The first thing we learned was that a clear understanding of the specific grassland resource, a plan with stated goals, and lots of patience were critical to any reconstruction project. At Shawnee, there is a small remnant prairie plus a mix of over 3,000 acres of grassland, pasture, overgrown fields and rented cropland intended to provide good habitat for grassland wildlife species. In addition to fishable lakes and ponds for fishermen, the acreage attracts hunters, hikers, birders, and nature photographers.
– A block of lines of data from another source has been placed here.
Within ML-r2SCANh, O48 Ru1 Sn15 Zn16 (space group R3) is found to have a predicted band gap Eg of 1.44 eV.
RhSi on top of AlAs(001) was studied in ML-r2SCAN meta-GGA, where its interface energy per unit area equals 1.30 J/m2.
The (112) surface of Sc4CSe3 (space group I4/mmm) was studied in ML-r2SCAN meta-GGA, where its work function equals 2.98 eV.
Within ML-r2SCAN+rVV10, C13H9CuF5O (space group P-1) is found to have a conduction-band effective mass of 16.0 mₑ.
Within ML-r2SCAN meta-GGA, a-Ge₁₇As₁₃Se₇₀ (at.%) (remark: a learned potential made the glass) is found to have a low-frequency dielectric constant of 8.5.
Within ML-r2SCAN+rVV10, the (011̄5) face of Ni2 Sc1 Ti2 (space group R3̄m) is found to have a surface energy γ of 1.89 J/m2.
The (101̄0) face of manganese sulfide (space group P6₃mc) was studied in ML-r2SCAN+rVV10, where its E_vac − E_VBM equals 5.94 eV.
Within ML-r2SCAN+rVV10 with HSE06 band edges, P63/mmc Cr2AlC(0001) on Fm-3m BaS(100) (remark: this method failed a lab check) is found to have an n-type Schottky barrier height of 0.16 eV.
Within ML-DFT (PBEsol), N1 Y2 Zn1 (space group P6₃/mmc) is found to have a ΔEf of -0.96 eV/atom.
Within ML-HSE06 + SOC, the junction between In₀.₅Al₀.₁₈₇₅Ga₀.₃₁₂₅As and Al₀.₇₅Ga₀.₂₅As₀.₅Sb₀.₅ (substrate: GaAs(001)) (remark: this method failed a lab check) is found to have a CBO (second layer relative to the first layer) of 0.37 eV.
Within ML-r2SCAN+rVV10, Cs2 Pd3 Se5 (space group Pm3̄m) (evaluated at temperature T = 300 K) is found to have an isotopically pure lattice thermal conductivity of 1.28 W/mK.
Within ML-r2SCAN meta-GGA, Mn1 Sn2 Zr1 (space group Immm) is found to have a ΔEf of -0.28 eV/atom.
La1 Mo1 S4 (space group Cmcm) was studied in ML-HSE06 hybrid DFT, where its predicted band gap Eg equals 0.16 eV.
Au4 Ga1 (space group Pnma) was studied in ML-r2SCAN meta-GGA, where its bulk elastic modulus equals 127 GPa.
Within ML-HSE06 on a learned potential's paths, interstitial gallium (Gaᵢ) diffusion in Ga4 Sb3 Se4 (space group P312) (ion charge: 2, path: the easiest) is found to have a migration energy barrier of 0.59 eV.
Within ML-r2SCAN+rVV10 with HSE06 band edges, a film of Ru₂B₃(101̄1) [P6₃/mmc] on K₂PtS₂(011) [Immm], coincidence cell 2 (remark: this method failed a lab check) is found to have an n-type Schottky barrier height of 0.80 eV.
Ba1 Ge1 Li2 S1 Te3 (space group Cmc2₁) was studied in ML-r2SCAN+rVV10, where its hole effective mass mp* equals 0.65 mₑ.
Ga7 Mg3 Sc1 Te16 Zn1 (space group P4̄) was studied in ML-r2SCAN meta-GGA, where its bulk elastic modulus equals 28.8 GPa.
Within ML-DD-RSH-CAM, V_S in Ag2 Cd1 S2 Se2 Ti1 (space group C2) (remark: further charges may be stable) is found to have an acceptor ionization energy (0/1-) of 1.83 eV.
La_Sr in Mo2 O7 Sr1 (space group P2₁) was studied in ML-HSE06 hybrid DFT (remark: further charges may be stable), where its trap level Et − Ev (1+/0) equals 4.19 eV.
Within ML-r2SCAN meta-GGA, the (101̄0) face of Mn1 Pt3 Ru5 W2 (space group P6̄m2) is found to have a surface energy γ of 2.53 J/m2.
Within ML-r2SCAN with HSE06 band edges, O vacancy in Rb2Sn(PO4)2 (space group P-3) (remark: further charges may be stable) is found to have a trap level Et − Ev (1+/0) of 2.36 eV.
Cl6 Li1 Mn1 Tl1 (space group P312) was studied in ML-r2SCAN+U+rVV10, where its conduction-band effective mass equals 0.51 mₑ.
Within ML-HSE06 hybrid DFT, the (102) face of Cl2 F7 O1 Sc1 (space group I4̄) (from the bulk band edges) is found to have an E_vac − E_VBM of 9.78 eV.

Properties predicted by machine learning for possibly hypothetical materials (not calculations).

Formula; Space group; Method; Result
hexagonal Ti2Co3Cu3; No. 194; ML-r²SCAN; largest local moment 1.4 Bohr magnetons
trigonal Fe6MnAl; No. 164; ML-r²SCAN; colour parameter L* 80
monoclinic LaPtTaO6; No. 13; ML-r²SCAN; energy difference between the first and second conduction bands 0.1 eV
CaPdSn3; I4mm; ML-r²SCAN; ΔE_f with SOC -0.4 eV per atom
According to ML-r²SCAN shifted to the HSE06 gap, monoclinic Mg5Te3Se2 (Cm) has a predicted optical absorption onset relative to E_g of 0.21 eV.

## rhombohedral B₂CaO₆Pt in #148, T = 300 K
ML-r²SCAN results
lattice thermal conductivity (k_L): 15 W/m-K

## rhombohedral Sc(HCO₂)₃ in #167, T = 300 K
ML-r2SCAN+U results
lattice thermal conductivity (k_L): 1.7 W/m-K

## tetragonal barium iron aluminum oxide Ba₂FeAlO₅ in #119, T = 300 K
ML-r²SCAN results
lattice thermal conductivity (k_L): 3.3 W/m-K

## CaYBiGaO6 in Pc, at 300 K
ML-r2SCAN+U results
lattice thermal conductivity (k_L): 2.6 W/m-K

## orthorhombic BaBi₄Ca₅Se₅Te₇ in #67, T = 300 K
ML-r²SCAN results
lattice thermal conductivity (k_L): 1.3 W/m-K

## tetragonal barium iridium oxide Ba₂IrO₄ in #139, T = 300 K
ML-r²SCAN results
lattice thermal conductivity (k_L): 5 W/m-K

## orthorhombic AgSScSrTe₂ in #63, T = 300 K
ML-r2SCAN+rVV10 results
lattice thermal conductivity (k_L): 1.6 W/m-K

## cubic TiFeIrAl intermetallic in #216, T = 300 K
ML-r²SCAN results
lattice thermal conductivity (k_L): 27 W/m-K

## rhombohedral chromium vanadium iridium oxide Cr₂VIrO₆ in #146, T = 300 K
ML-r2SCAN+U results
lattice thermal conductivity (k_L): 19 W/m-K

## tetragonal InO₆RhSi in #102, T = 300 K
ML-r2SCAN+U results
lattice thermal conductivity (k_L): 12 W/m-K

## trigonal Ba₃F₁₄Fe₂GaMg in #163, T = 300 K
ML-r2SCAN+U results
lattice thermal conductivity (k_L): 1.3 W/m-K

## orthorhombic AsBa₃N₃ in #22, T = 300 K
ML-r²SCAN results
lattice thermal conductivity (k_L): 0.9 W/m-K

LiFe4N4 (P21/m)
functional: ML-r²SCAN
plasma energy: 1.42 eV

U(Si$_{2}$S$_{6}$)$_{2}$(100) slab (I4$_{1}$/a, no. 88), from the bulk band edges
functional: ML-r2SCAN+rVV10
IP: 6.18 eV

Ru5Ga3 (P63/mcm), (11-22) surface
functional: ML-r²SCAN
work function: 4.71 eV

In$_{0.125}$Al$_{0.875}$As$_{0.5}$P$_{0.5}$/ZnSe heterostructure on a (001) Al$_{0.25}$Ga$_{0.75}$P substrate
functional: ML-HSE06 with spin–orbit coupling
remark: this method failed a lab check
CBO (ZnSe relative to In$_{0.125}$Al$_{0.875}$As$_{0.5}$P$_{0.5}$): 0.29 eV

ZrGa$_{2}$ contact on Si(100), with La segregation
functional: ML-r2SCAN with HSE06 band edges
remark: this method failed a lab check
barrier height Φ$_{Bn}$: 0.21 eV

Au(001) coating on YPO$_{4}$(100)
functional: ML-r2SCAN+rVV10 with HSE06 band edges
barrier height Φ$_{Bn}$: 4.18 eV

Mg$_{7}$CrHf$_{8}$F$_{48}$ (C2/m, no. 12)
functional: ML-PBE0
predicted band gap: 4.42 eV

Ag$_{2}$CdSnTe$_{2}$Se$_{2}$ (P2$_{1}$2$_{1}$2$_{1}$, no. 19), neutral Se vacancy, Se-rich regime
functional: ML-r2SCAN+rVV10
formation enthalpy: 1.63 eV

crystalline TaVN$_{2}$ gate electrode on amorphous HfO$_{2}$
functional: ML-r²SCAN
remark: a learned potential made the glass
work of separation with slabs frozen at the interface geometry: 2.37 J/m^2

MnCr$_{2}$O$_{8}$ (P$\bar{3}$, no. 147), at a temperature of 300 K
functional: ML-r2SCAN+U+rVV10
κ$_{L}$ (isotopically pure): 5.5 W m⁻¹ K⁻¹

NbOCl$_{3}$ (C2, no. 5)
functional: ML-HSE06
ε$_{∞}$: 3.59

Mg4Ru2As (Pnma)
functional: ML-r²SCAN
E$_{form}$: -0.21 eV/atom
Machine-learning estimates for known or invented materials (not simulated directly)

| crystal | functional | remark | electron barrier [eV] |
|---|---|---|---|
| 4H-SiC/a-Ti0.7Sc0.3O1.13N0.48 interface | ML-r²SCAN with hybrid band edges | a learned potential made the glass; this method failed a lab check | -0.80 |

Within ML-r2SCAN, Zr$_4$InS$_2$Bi (P$\bar{6}$m2) is found to have an imaginary part of the interband dielectric function at 0.75 eV of 43.
Y4CaRh3 (Pmmm) was studied in ML-r2SCAN, where its imaginary part of the interband dielectric function at 0.75 eV equals 42.
ZrSc$_2$Al$_6$ (P6/mmm) was studied in ML-r2SCAN, where its imaginary part of the interband dielectric function at 0.75 eV equals 24.
Sr$_3$Pt$_7$Te$_2$ (R$\bar{3}$m) was studied in ML-r2SCAN, where its imaginary part of the interband dielectric function at 0.75 eV equals 44.
LaZnPb (P6$_3$/mmc) was studied in ML-r2SCAN, where its imaginary part of the interband dielectric function at 0.75 eV equals 22.
Within ML-r2SCAN, MgZnSnRh (Cm) is found to have an imaginary part of the interband dielectric function at 0.75 eV of 29.
Mo$_2$Ge$_3$ (P$\bar{4}$c2) was studied in ML-r2SCAN, where its imaginary part of the interband dielectric function at 0.75 eV equals 19.
Within ML-r2SCAN, CrRuP (Pnma) is found to have an imaginary part of the interband dielectric function at 0.75 eV of 21.
Ti$_3$Ni$_2$Al$_3$ (P$\bar{6}$2m) was studied in ML-r2SCAN, where its imaginary part of the interband dielectric function at 0.75 eV equals 48.
PtSc$_4$O$_2$S (P2/m) was studied in ML-r2SCAN, where its imaginary part of the interband dielectric function at 0.75 eV equals 28.
Within ML-r2SCAN, Y$_2$Cu$_4$Ge$_3$Sn (P$\bar{4}$m2) is found to have an imaginary part of the interband dielectric function at 0.75 eV of 34.
Within ML-r²SCAN+rVV10, Ca$_3$La$_2$Ni$_7$ (P$\bar{3}$m1) is found to have an imaginary part of the interband dielectric function at 0.75 eV of 51.
YTi2Ga3Pd5Pt2 (Amm2) was studied in ML-r2SCAN, where its imaginary part of the interband dielectric function at 0.75 eV equals 37.
Within ML-r2SCAN, ScRhIn$_2$ (Cmcm) is found to have an imaginary part of the interband dielectric function at 0.75 eV of 32.
Within ML-r2SCAN, Ba$_2$Ni$_2$Ga (Immm) is found to have an imaginary part of the interband dielectric function at 0.75 eV of 31.
Within ML-r2SCAN, SCuAsP (Imm2) is found to have an imaginary part of the interband dielectric function at 0.75 eV of 8.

## RhAlSiO4 in R3c
ML-r2SCAN results
electronic permittivity: 4.34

Estimates, from a fitted model

# ML-estimated energy gap [electron volts]; ML-estimated linear thermal expansion coefficient [10⁻⁶/K]
OS = 3.51 30.9
Ca3MoTe2O10 = 3.76 13.6
Li4Al4Si19 = 0.79 7.8
P4_2/m AlCdF6 = 7.33 22.4
Cu0.99Ca0.01O = 1.37 9.5
TaZn2BiO6 = 2.90 8.2
Zn0.82Mn0.18S = 3.48 7.1
CuBaSe2 = 1.07 17.1
BaHBrO = 5.83 22.6
Cu2.95SbTe0.04S3.96 = 0.88 10.0
Ba6In2Ge3O15 = 4.00 10.3
Na9Zn4Mn3CN11 = 1.58 18.5
Ba8Nb4Zn3Te3O30 = 3.66 11.3
SnSe0.97S0.03 = 0.87 16.5
NaY0.2La0.8S2 = 3.47 17.4
YbTa0.8Nb0.2O4 = 4.61 7.2
Cmcm CsAgSe = 2.15 29.6
Ga0.91Sb1.09Se0.003 = 0.60 6.9
CaMn4O5 = 3.34 12.9
Fm-3m Zn0.94Cu0.06O = 3.12 9.1
Ti0.94Ga0.06S2 = 0.71 16.6
K2NdO4 = 3.66 22.7
Ti1.9V0.1O3 = 0.33 10.1
PrZn4P3O9 = 4.44 10.2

While native prairie is a mix of grasses and wildflowers (forbs), Dave has always preferred to first concentrate on establishing forbs, and often includes 70 or 80 species in a seed mix. The number of species and varieties depend on what has been harvested from Shawnee fields for the season. Some seed is held back to enhance the next year’s planting mix, but germination dwindles greatly after a year in storage. He would like to “fine-tune” some locations with additional species that either didn’t show or were not included in an initial mix. That option is now out of his hands
We were shown adjacent fields where varying amounts of seed had been initially sown (5/8/10 lbs/acre) and told that after 3 years sampling they exhibited the same degree of density and biodiversity. Dave wishes this “experiment” could have included even fewer lbs/acre which is an important cost consideration for those who must buy in native seed. While it was obvious the floristic richness in each field was similar, there were subtle differences in these fields even though the same species mix had been used. These differences might be a reflection of the soil or soil history onsite and informs one of his other “research” impulses to engage in annual or biannual soil sampling on the reconstructions.
Sharecrop agreements with local farmers help provide food and cover for wildlife. Agreements specify acceptable practices as well as which chemicals can be used. Mowing and controlled burning are used regularly to manipulate vegetation in the grassland fields to improve habitat. Where the “Roundup Ready” corn fields were along the road, it was easy to see the unnaturally clean soil under the crop. Surprisingly, this is advantageous in the long run, since a few years in corn can exhaust the fescue and other exotic seeds and allow a much easier establishment of native grassland species when the time comes.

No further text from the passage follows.